## anonymous one year ago What indicators predict that a quadratic funtion will have a complex solution? [Solve and show all work] x^2 - 10x = -13 x = -b +- squareroot b^2 -4ac OVER 2a

1. IrishBoy123

focus on "b^2 -4ac " as you need to take its square root.....

2. anonymous

Well, I'm not sure how to solve it.
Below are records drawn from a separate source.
Relaxed surfaces of BaLaThCuS5 (Fmmm)

Miller indices refer to the conventional cell with roughly a = 11.2 Å, b = 11.2 Å, c = 13.7 Å. A slab's termination, or an adsorbate's site, needn't be the most stable one. Unless it was free, the lattice is the bulk crystal's, which may come from another functional.

A (111) slab (8 Ba, 8 Cu, 8 La, 40 S and 8 Th atoms), relaxed in r2SCAN:
72
Lattice="8.7451 0 0 1.6197 14.1383 0 0 0 29.448" pbc="T T F"
S 2.247 0.424 7.901
S 6.993 2.557 7.982
S 3.467 9.664 8.093
Th 4.027 12.154 9.097
Th 7.511 4.852 9.191
S 4.887 5.606 9.241
S 10.045 12.523 9.417
La 8.852 1.242 9.607
Ba 4.238 2.184 9.66
S 1.34 3.897 9.667
S 6.538 10.903 9.664
Ba 9.569 9.477 9.835
Cu 2.796 5.493 9.968
La 4.988 8.521 10.101
Cu 7.9 12.537 10.074
S 7.648 7.123 10.828
S 4.117 13.962 11.263
S 6.261 0.184 11.358
S 6.993 3.549 11.413
S 2.631 7.167 11.425
S 3.415 10.573 11.474
La 5.223 5.687 12.414
La 1.674 12.826 12.455
S 3.826 3.22 12.804
Cu 7.795 8.314 12.817
S 8.991 10.317 12.864
Cu 2.552 1.306 12.999
Ba 0.856 4.771 13.014
Ba 5.973 11.911 13.034
S 5.54 8.541 13.25
S 0.317 1.533 13.362
Th 6.378 1.733 13.626
Th 2.826 8.806 13.653
S 6.541 4.562 14.635
S 3.438 6.137 14.723
S 9.019 7.677 14.692
S 8.547 13.225 14.725
S 3.823 0.661 14.813
S 2.965 11.684 14.756
Th 3.987 3.491 15.822
Th 9.158 10.556 15.795
S 1.303 3.691 16.086
S 6.445 10.821 16.199
Ba 0.764 0.453 16.434
Cu 7.813 3.917 16.449
Ba 6.011 7.451 16.414
S 6.539 2.004 16.644
S 2.994 9.045 16.584
Cu 4.19 11.048 16.631
La 1.565 6.536 16.994
La 6.762 13.675 17.034
S 3.371 1.675 18.035
S 8.57 8.789 17.974
S 9.354 12.195 18.023
S 4.104 5.04 18.09
S 7.867 5.4 18.185
S 4.336 12.239 18.62
La 6.997 10.841 19.347
Cu 4.085 6.825 19.374
Cu 9.188 13.869 19.48
Ba 2.415 9.885 19.613
S 0.28 1.326 19.781
Ba 6.127 3.04 19.788
La 1.513 3.982 19.841
S 5.447 8.459 19.784
S 1.94 6.839 20.031
S 7.097 13.756 20.207
Th 2.854 0.372 20.257
Th 7.957 7.208 20.351
S 8.517 9.698 21.355
S 3.372 2.666 21.466
S 8.118 4.799 21.547

A (111) slab (4 Ba, 4 Cu, 4 La, 20 S and 4 Th atoms), relaxed in r2SCAN with the first 15 atoms held:
36
Lattice="7.9162 0 0 3.9358 7.8094 0 0 0 29.3273" pbc="T T F"
Th 2.638 1.345 12.437
S 5.15 6.844 12.74
Cu 3.936 4.938 13.036
Ba 7.894 4.908 13.018
S 5.083 2.957 13.195
La 6.638 0.644 13.629
S 1.214 2.203 14.603
S 3.958 0 14.724
S 10.638 5.606 14.845
La 5.213 7.165 15.819
S 6.769 4.852 16.253
Ba 3.958 2.902 16.43
Cu 7.916 2.871 16.412
S 6.702 0.966 16.708
Th 9.214 6.465 17.011
S 6.846 1.541 8.092
S 3.586 4.058 8.075
La 8.984 3.211 9.019
S 2.693 0.959 9.522
Ba 3.934 6.798 9.664
Th 5.11 2.61 9.775
S 6.713 4.852 9.868
Cu 7.493 6.827 10.086
S 7.907 1.941 11.444
S 2.646 4.06 11.358
S 9.039 7.659 11.421
S 2.771 0.187 18.135
S 3.939 5.737 18.099
S 8.931 3.651 18.581
Th 6.581 5.301 19.215
Cu 4.365 0.942 19.494
Ba 7.83 0.847 19.612
S 5.281 2.884 19.898
S 9.06 6.709 20.115
La 3.031 4.624 20.436
S 5.115 6.246 21.313

A (101) slab (6 Ba, 6 Cu, 6 La, 30 S and 6 Th atoms), relaxed in r2SCAN:
54
Lattice="8.7653 0 0 0 11.1635 0 0 0 28.7338" pbc="T T F"
S 1.731 2.871 8.1
S 3.925 10.892 8.394
Cu 6.101 10.991 8.51
La 1.282 0.228 8.645
S 7.685 9.417 8.722
S 7.308 1.685 8.991
S 2.155 5.917 9.712
S 6.648 5.57 9.879
Ba 4.373 2.642 9.963
Th 0.099 3.688 10.081
Ba 4.371 8.352 10.131
Th 8.708 7.451 10.315
S 1.5 9.48 11.155
S 1.431 1.678 11.322
La 7.672 0.026 11.432
Cu 2.591 5.64 11.983
S 4.891 0.006 12.051
S 6.929 8.38 12.216
Cu 2.62 11.12 12.221
S 6.978 2.807 12.266
S 0.335 5.576 12.545
La 6.298 5.545 12.9
S 3.762 3.916 13.105
S 3.761 7.268 13.205
S 7.585 11.135 14.246
Th 5.17 1.883 14.367
Ba 0.788 2.817 14.367
Ba 0.788 8.369 14.367
Th 5.17 9.354 14.367
S 2.756 11.135 14.488
S 6.58 7.268 15.529
S 6.579 3.916 15.628
La 4.043 5.545 15.834
S 1.24 5.576 16.189
S 3.363 2.807 16.468
S 3.412 8.38 16.518
Cu 7.721 11.12 16.513
S 5.45 0.006 16.683
Cu 7.75 5.64 16.751
La 2.669 0.026 17.302
S 0.144 1.678 17.412
S 0.075 9.48 17.579
Th 1.633 7.451 18.418
Ba 5.97 8.352 18.603
Th 1.477 3.688 18.653
Ba 5.968 2.642 18.771
S 3.693 5.57 18.854
S 8.186 5.917 19.021
S 3.033 1.685 19.743
S 2.656 9.417 20.012
La 0.294 0.228 20.089
Cu 4.24 10.991 20.224
S 6.416 10.892 20.34
S 8.61 2.871 20.634

A (011) slab (6 Ba, 6 Cu, 6 La, 30 S and 6 Th atoms), relaxed in r2SCAN:
54
Lattice="8.7451 0 0 0 11.2267 0 0 0 28.7354" pbc="T T F"
S 5.329 2.695 8.038
S 7.392 10.798 8.353
Cu 0.812 11.029 8.533
S 2.589 9.633 8.725
Th 4.878 0.243 8.807
S 2.082 1.606 9.095
S 5.832 5.851 9.75
Ba 7.928 2.875 10.015
La 3.655 3.788 10.076
S 1.221 5.613 10.068
La 3.533 7.456 10.224
Ba 7.877 8.305 10.209
S 5.008 9.61 11.171
S 4.938 1.626 11.319
Th 2.385 0.029 11.483
S 8.446 0.044 11.907
Cu 6.114 5.675 12.014
S 1.736 8.455 12.181
S 1.814 2.855 12.275
Cu 6.216 11.185 12.273
S 3.869 5.639 12.639
Th 1.163 5.586 12.9
S 7.381 4.035 13.145
S 7.361 7.219 13.271
S 2.524 11.225 14.202
La 0 1.854 14.368
Ba 4.373 2.858 14.368
Ba 4.373 8.414 14.368
La 0 9.452 14.368
S 6.221 11.225 14.534
S 1.384 7.219 15.465
S 1.364 4.035 15.591
Th 7.582 5.586 15.835
S 4.876 5.639 16.097
S 6.931 2.855 16.46
Cu 2.529 11.185 16.463
S 7.01 8.455 16.555
Cu 2.631 5.675 16.722
S 0.299 0.044 16.828
Th 6.36 0.029 17.252
S 3.807 1.626 17.417
S 3.737 9.61 17.565
La 5.212 7.456 18.511
Ba 0.868 8.305 18.527
Ba 0.817 2.875 18.721
La 5.09 3.788 18.66
S 7.524 5.613 18.667
S 2.913 5.851 18.985
S 6.663 1.606 19.641
Th 3.867 0.243 19.928
S 6.156 9.633 20.01
Cu 7.933 11.029 20.202
S 1.353 10.798 20.382
S 3.416 2.695 20.698

A (001) slab (4 Ba, 4 Cu, 4 La, 20 S and 4 Th atoms), relaxed in r2SCAN:
36
Lattice="7.9162 0 0 0.0447 7.916 0 0 0 29.2642" pbc="T T F"
Ba 3.958 0 8.306
Cu 3.98 3.958 8.749
S 5.466 2.564 9.076
S 2.495 5.352 9.076
S 1.22 1.043 9.544
S 6.741 6.873 9.544
Th 6.696 1.328 11.199
Th 1.265 6.588 11.199
S 3.958 0 11.324
S 0.022 3.958 11.336
La 2.629 2.644 11.355
La 5.332 5.272 11.355
S 5.178 2.72 13.027
S 2.783 5.196 13.027
S 1.131 1.122 13.102
S 6.83 6.794 13.102
Cu 3.98 3.958 14.513
Ba 3.958 0 14.622
Ba 0.022 3.958 14.642
Cu 0 0 14.751
S 6.719 1.238 16.238
S 2.849 2.836 16.162
S 5.111 5.08 16.162
S 1.242 6.678 16.238
S 3.958 0 17.928
La 1.351 1.314 17.909
S 0.022 3.958 17.94
La 6.609 6.602 17.909
Th 5.201 2.63 18.066
Th 2.76 5.286 18.066
S 2.76 2.915 19.72
S 5.2 5.002 19.72
S 6.431 1.394 20.188
S 1.53 6.522 20.188
Cu 0 0 20.515
Ba 0.022 3.958 20.958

Can you teach me? @IrishBoy123

3. IrishBoy123

4. IrishBoy123

this is the quadratic you posted: $$\large x^2 - 10x = -13$$ and this is the additional formula you also posted: $$\large x = \frac{-b \ \pm \ \sqrt{ b^2 -4ac} }{ 2a}$$

5. IrishBoy123

maybe it would be better to start by asking you what you are trying to do to the quadratic? i know but do you also know?

6. anonymous

No, I'm unsure on how to solve this question...

7. IrishBoy123

that's my question....you are trying to find the value of x where the quadratic = 0, is that right?

8. anonymous

Well, the question is asking to find complex solutions... Which I dont really understand what it means by that.

9. anonymous

and I guess it's asking to solve also.. So yeah. solving for x

10. IrishBoy123

take your original equation $$x^2 - 10x = -13$$ and re-write it as $$x^2 - 10x +13 =0$$ , yep?!! then compare it to this $$a x^2 + b x + c = 0$$ and then apply that second equation you posted, the one with "$$b^2 - 4 ac$$" in it [i set it out again above] that second equation gives you the roots (x intercepts) of the quadratic, ie x values for when quadratic = 0 try it and see where you go.....

11. IrishBoy123

clearly if $$b^2 - 4ac \lt 0$$ you might have an issue (ie complex roots) but run with it first....

12. anonymous

Well, I'm sorta confused on how to plug it in and solve it... Can you help me on that?

13. anonymous

@IrishBoy123 you there?

14. IrishBoy123

compare $$x^2−10x+13=0$$ to $$ax^2+bx+c=0$$ so $$a = 1, b = -10, c = 13$$ plug these into $$\huge x = \frac{-b \pm \sqrt{b^2 - 4ac}}{2a}$$

15. IrishBoy123

what do you get?

16. anonymous

|dw:1438365369887:dw|

17. anonymous

okay, I regret not paying enough attention in math class... How do I solve this? Sorry to take up more of your time by asking this. I never got anything out of quadratics... *sigh*

18. IrishBoy123

cool, but its $$-b \pm$$ and -(-10) = 10 but now get out your calculator/spreadsheet/whatever and calculate the 2 values of x. it is $$\pm$$ so there will be 2 values. these are your roots

19. anonymous

Okay.

20. IrishBoy123

$$\huge \frac{-(-10) \pm \sqrt{(-10)^2 - 4(1)(13)}}{2(1)} \implies$$ $$\huge \frac{10 \pm \sqrt{100 - 52}}{2} = 1.54, \ 8.46$$

21. IrishBoy123

yep?

22. anonymous

Yeah. Thank you.